IPB

Welcome Guest ( Log In | Register )

 
Reply to this topicStart new topic
MP3 vs. MPC vs. Ogg: Low volume test
tigre
post Feb 8 2003, 02:30
Post #1


Moderator


Group: Members
Posts: 1434
Joined: 26-November 02
Member No.: 3890



Hi there!

Inspired by Using DirectSound SSRC Plugin thread I wanted to know what's the difference between outputs of foobar 2000 and winamp/other players. I figured out following test:

1. Take a sample (I did it with 30 seconds of music, could be done with test signals too), convert it to 32 bit resolution in Cool Edit Pro.

2. Apply logarithmic fadeout to the whole sample: 0 to -150 db (using CEP).

3. Save or dither to 24bit -> save, depending on the needs of lossy encoders (Step 4).

4. Encode with lame 3.90.2 -api, mpc 1.15i braindead, vorbis 1.0 -q 10 (this should not be the weak link).

5. Playback encoded files in tested players and capture output to wav file, resolution 24bit/96kHz if possible. The problem here is that I don't know any tool for this, I asked for advice in this thread. Because of this I've only tested this on foobar2000 0.5 beta so far, as its diskwriting feature is capable of 24bit/96kHz output. So until now it's not a player output comparison but a encoder comparison as you'll see soon.
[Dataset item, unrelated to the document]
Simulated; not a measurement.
{"formula": "Ni2HfGe", "space_group": "Cmcm", "property": "orbital make-up of the electronic states", "method": {"name": "r²SCAN, with Löwdin's projections of the states", "program": "our DFT code", "known_error": "In our tests on 61 crystals, our DFT code and VASP agreed within 0.05 eV on a centre and 1 point on a share nine times in ten, but another choice of orbitals often changes a share by 10 to 60% of itself, and typically moves a centre by 0.1 eV, or by 0.3 for an early metal's d and 0.7 for a metal's p."}, "notes": ["Our DFT code projects the states on free atoms' orbitals, made orthogonal by Löwdin's method, and our own script averages over energy, so counts and shares are approximate.", "A shell's centre is the mean energy of the middle 80% of its filled states, over all its element's atoms, and its marks are the means around their 10% and 90% points. Its count includes its share of the bonds, so a formally empty shell has one too.", "Energies are from the Fermi level, and states are counted down to −12 eV, or −17 for Hf 5d, Ge 4s and Ge 4p. A shell may have gaps between its marks, so its centre is a mean and needn't be a level. Weight in a distant band can pull a mark far out, and the centre too.", "Densities of states are of both spins, and are converged to about 5%, except beside narrow peaks and in dips. Those at the Fermi level are averaged over about 0.1 eV, so beside a steep edge they take in its tail.", "The rest of the states lies in shells that aren't named, such as most elements' outer s, or in no orbital, as between the atoms. Most metals' empty p shells aren't projected on, so their neighbours' counts and shares take in part of that weight.", "These states are calculated without spin–orbit coupling, which would split Hf 5d."], "structure": {"cell": {"a": 3.625, "b": 9.54, "c": 6.476}, "sites": [["Ni", "8f", 0, 0.1292, 0.0551], ["Hf", "4c", 0, 0.4434, 0.25], ["Ge", "4c", 0, 0.7272, 0.25]], "relaxed_in": "r²SCAN", "starting_structure": "a calculated one from the Alexandria database"}, "values": {"filled_shells": {"Ni 3d": {"electrons_per_atom": 8.8, "centre_eV": -2.25, "lower_mark_eV": -3.7, "upper_mark_eV": -1.1}, "Hf 5d": {"electrons_per_atom": 3.1, "centre_eV": -2.87, "lower_mark_eV": -6.6, "upper_mark_eV": -0.7}, "Ge 4s": {"electrons_per_atom": 1.4, "centre_eV": -9.8, "lower_mark_eV": -11.3, "upper_mark_eV": -4.6}, "Ge 4p": {"electrons_per_atom": 3.2, "centre_eV": -4.09, "lower_mark_eV": -6.3, "upper_mark_eV": -1.0}}, "states_at_the_fermi_level_per_eV_per_atom": 0.58, "mean_states_per_eV_per_atom_in_ranges_from_the_fermi_level": {"−1.5 to 0 eV": 0.92, "−0.3 to 0 eV": 0.52, "0 to 0.3 eV": 0.59, "0 to 1.5 eV": 0.5}, "shares_at_the_fermi_level_percent": {"Ni 3d": 50, "Hf 5d": 25, "Ge 4p": 18, "Ge 4s": 1, "the rest": 7}, "states_at_the_fermi_level_per_eV_per_atom_of_its_element": {"Ni 3d": 0.57, "Hf 5d": 0.58, "Ge 4s": 0.015, "Ge 4p": 0.41}}, "ground_state": {"method": "r²SCAN", "program": "our DFT code", "energy_above_hull_meV_per_atom": 69, "magnetic_order": "none"}, "notes_on_the_results": {"notes": ["Within 1.5 eV of the Fermi level the density of states, per eV and atom and averaged over about 0.1 eV, is highest (2.00) at −1.30 eV. Within 1.5 eV of the Fermi level it is lowest (0.25) at +1.05 eV."]}, "run_times": {"this_property": ["Our DFT code, r²SCAN single point with density of states (8 atoms, 726 k-points, 3,610-point k-mesh for the density of states): 36 s on 16 vCPUs (AMD EPYC)."]}}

6. Aply logarithmic fadein 0 -> +150db to the whole sample with CEP to bring the volume back to original level everywhere.
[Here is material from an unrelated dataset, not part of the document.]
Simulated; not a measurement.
{"formula": "CaIn2S4", "space_group": "Cmcm", "property": "electric field gradients and quadrupole couplings", "method": {"name": "r²SCAN", "program": "dft", "known_error": "In our tests on 74 crystals, 83 quadrupole couplings of various elements lay typically 10% from the measured ones, and within 25% four times in five, though small ones can be far off."}, "notes": ["The gradients are for atoms at rest. Vzz is the tensor's principal value of largest size. A coupling is the size of eQVzz/h, for the isotope's tabulated quadrupole moment Q (Stone, IAEA, INDC(NDS)-0833, 2021). A site's number counts its element's sites in the structure's order.", "Spin–orbit coupling is left out, which can move the gradients at and beside In. In our tests it moved some heavy elements' by next to nothing, and Bi's in Bi₂Se₃ by over half.", "The remaining notes are on the crystal's structure and ground state.", "The gap in r²SCAN is typically 20 to 30% too narrow, by our tests."], "caution": "Some of these results are doubtful; see the notes after them.", "values": {"sites": {"Ca": {"Vzz_1e21_V_per_m2": 2.43, "asymmetry": 0.48, "isotope": "43Ca", "quadrupole_coupling_size_MHz": 2.4, "highest_NQR_line_MHz": 0.501}, "In": {"Vzz_1e21_V_per_m2": -12.0, "asymmetry": 0.07, "Vzz_axis": "towards a neighbouring S", "isotope": "115In", "quadrupole_coupling_size_MHz": 225, "highest_NQR_line_MHz": 37.4}, "S1": {"Vzz_1e21_V_per_m2": -9.98, "asymmetry": 0.1, "isotope": "33S", "quadrupole_coupling_size_MHz": 16.7, "highest_NQR_line_MHz": 8.38}, "S2": {"Vzz_1e21_V_per_m2": 11.1, "asymmetry": 0.87, "isotope": "33S", "quadrupole_coupling_size_MHz": 18.6, "highest_NQR_line_MHz": 10.4}, "S3": {"Vzz_1e21_V_per_m2": 3.67, "asymmetry": 0.74, "isotope": "33S", "quadrupole_coupling_size_MHz": 6.16, "highest_NQR_line_MHz": 3.35}}}, "structure": {"cell": {"a": 3.851, "b": 12.667, "c": 12.472}, "sites": [["Ca", "4c", 0, 0.1068, 0.25], ["In", "8f", 0, 0.3623, 0.069], ["S", "4a", 0, 0, 0], ["S", "4c", 0, 0.4503, 0.25], ["S", "8f", 0, 0.2773, 0.6156]], "relaxed_in": "r²SCAN", "starting_structure": "a calculated one from the Alexandria database"}, "ground_state": {"method": "r²SCAN", "program": "dft", "energy_above_hull_meV_per_atom": 27, "magnetic_order": "none"}, "notes_on_the_results": {"notes": ["Among the atoms of In, Vzz lies along 2 different directions.", "By Löwdin's projections, In's p orbital along the axis of Vzz holds 0.55 electrons, and the two across it 0.49 each on average. These counts move charge from anions to cations, so they compare only between sites with like neighbours, and to about 0.03 electron. In our tests an imbalance of under 0.2 electron followed the gradient poorly.", "Where the asymmetry is near 1, Vzz's sign and axis say little."]}, "run_times": {"this_property": ["r²SCAN single point with electric field gradients (14 atoms, 180 k-points): 14 s on 4 vCPUs (AMD EPYC).", "r²SCAN single point (14 atoms, 180 k-points): 24 s on 4 vCPUs (AMD EPYC).", "Together these used 2.5 vCPU-minutes."]}}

7. Listening to the resulting files.

The reason for this proceeding was to "exaggerate" the differences that occur at very low volume and make them audible.
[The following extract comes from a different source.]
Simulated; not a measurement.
{"formula": "RaTa6O16", "space_group": "Amm2", "property": "effective masses", "method": {"name": "r²SCAN without spin–orbit coupling or phonons, as the bare bands' conductivity masses, averaged over each edge's carriers at 300 K", "program": "The DFT code and BoltzTraP2 26.3.1", "known_error": "In our tests against HSE06 with spin–orbit coupling, r²SCAN's mean masses were 8% off for the electrons of 12 semiconductors and 13% off for the holes of nine, which were mostly too light."}, "notes": ["A carrier's mass is the harmonic mean over directions.", "The distance to the next band is the least at one k-point, among the states within 0.1 eV of the edge.", "Spin–orbit coupling on its heavy atoms can change the masses markedly.", "Coordinates of k are in the reciprocal axes of the conventional cell.", "The remaining notes are on the crystal's structure and ground state.", "Nearly all the compounds of Ra from which the hull is built are copies of like elements' compounds, so a missing competing phase is likelier than usual.", "The gap in r²SCAN is typically 20 to 30% too narrow, by our tests."], "structure": {"cell": {"a": 3.886, "b": 10.285, "c": 15.258}, "sites": [["Ra", "2a", 0, 0, 0.0023], ["Ta", "2b", 0.5, 0, 0.1996], ["Ta", "2b", 0.5, 0, 0.4117], ["Ta", "4e", 0.5, 0.1856, 0.5867], ["Ta", "4e", 0.5, 0.1862, 0.8335], ["O", "2a", 0, 0, 0.1923], ["O", "2a", 0, 0, 0.4081], ["O", "2b", 0.5, 0, 0.5458], ["O", "2b", 0.5, 0, 0.8755], ["O", "4d", 0, 0.1788, 0.8516], ["O", "4d", 0, 0.1915, 0.5835], ["O", "4e", 0.5, 0.1218, 0.2996], ["O", "4e", 0.5, 0.1274, 0.1023], ["O", "4e", 0.5, 0.151, 0.7129], ["O", "4e", 0.5, 0.2005, 0.4513]], "relaxed_in": "r²SCAN", "starting_structure": "a guess, made by putting other elements into another crystal's structure, with its cell estimated from like compounds, by learned potentials and a fit to DFT's volumes"}, "values": {"electron_mass_mₑ": 0.7, "electron_masses_by_direction_mₑ": {"along a": 0.35, "along b": 0.77, "along c": 6.6}, "electron_density_of_states_mass_mₑ": 1.5, "effective_density_of_conduction_states_at_300_K_per_cm3": 4.5e+19, "conduction_bottom_at": "zone-boundary point k = (0, 0.5, 0.5)", "distance_to_the_next_conduction_band_eV": 0.07, "hole_mass_mₑ": 2.6, "hole_masses_by_direction_mₑ": {"along a": 1.4, "along c": 2.9, "along b": 13}, "hole_density_of_states_mass_mₑ": 3.4, "effective_density_of_valence_states_at_300_K_per_cm3": 1.5e+20, "valence_top_at": "zone-boundary point k = (0.5, 0, 1)", "distance_to_the_next_valence_band_eV": 0.12}, "ground_state": {"method": "r²SCAN", "program": "dft", "energy_above_hull_meV_per_atom": 14, "magnetic_order": "none"}, "run_times": {"this_property": ["r²SCAN single point with band energies, 6 runs (23 atoms, 40 k-points): from 34 s (bands at 36 k-points) to 2.0 min (bands at 252 k-points) on 16 vCPUs, summing to 7.5 min.", "BoltzTraP2, band interpolation and Boltzmann transport (23 atoms, 8 bands, 679 irreducible k-points): 21 s on 4 vCPUs (Intel Xeon).", "Together these used 2.0 vCPU-hours."]}}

My observations: All files started to contain aditional noise compared to the original after ~1/2 of playing time. At this point started what surprised me: The mp3 sounded like the original + increasing noise till the end of the sample while MPC and Vorbis started with slight artifacts and sounded more and more awfull: ogg somehow like underwater, mpc like NUMLock's lame audiophile preset wink.gif and worse.

So is mp3 superior at low volumes? Not really. I gave mp3 an advantage by using CBR. A quick test using lame ape (=VBR) showed the same awfulness as Vorbis and mpc. Besides, I noticed that with decreasing volume the bitrate of all 3 codes decreased too.

Conclusion? I'm not sure, but maybe there's something that could be improved (adaptive ath model for high resolution signals, or ...). Imagine, you have a high resolution source (DVD audio ...) and music that uses its huge dynamic range (not completely of course) - and equipment with really high SNR ... this could be an issue.

I hope I haven't just wased my time and space on this forum wink.gif. Thoughts welcome.


--------------------
Let's suppose that rain washes out a picnic. Who is feeling negative? The rain? Or YOU? What's causing the negative feeling? The rain or your reaction? - Anthony De Mello
Go to the top of the page
+Quote Post
SometimesWarrior
post Feb 8 2003, 03:10
Post #2





Group: Members
Posts: 671
Joined: 21-November 01
From: California, US
Member No.: 514



I remembered hearing something about MPC SV8 having support for a higher dynamic range than SV7. A forum search turned up an old post by Frank Klemm mentioning this. Here's an excerpt (emphasis mine):

QUOTE (Frank Klemm @ Mar 5 2002 - 09:20 AM)
But the main advantage will be more stable quality than SV7. Especially the little bit too much treble problem should be fixed in SV8. Editing/Fading of files without reencoding is possible. You can convert SV7 and MP2 to SV8. Streaming is possible (but not optimized for weak connections). 32 kHz and 48 kHz is possible. Up to 7 channels are possible. Increases dynamic range (102 dB => 256 dB). Tagging support. CDdb (not lke cddb or freedb, but more like imdb).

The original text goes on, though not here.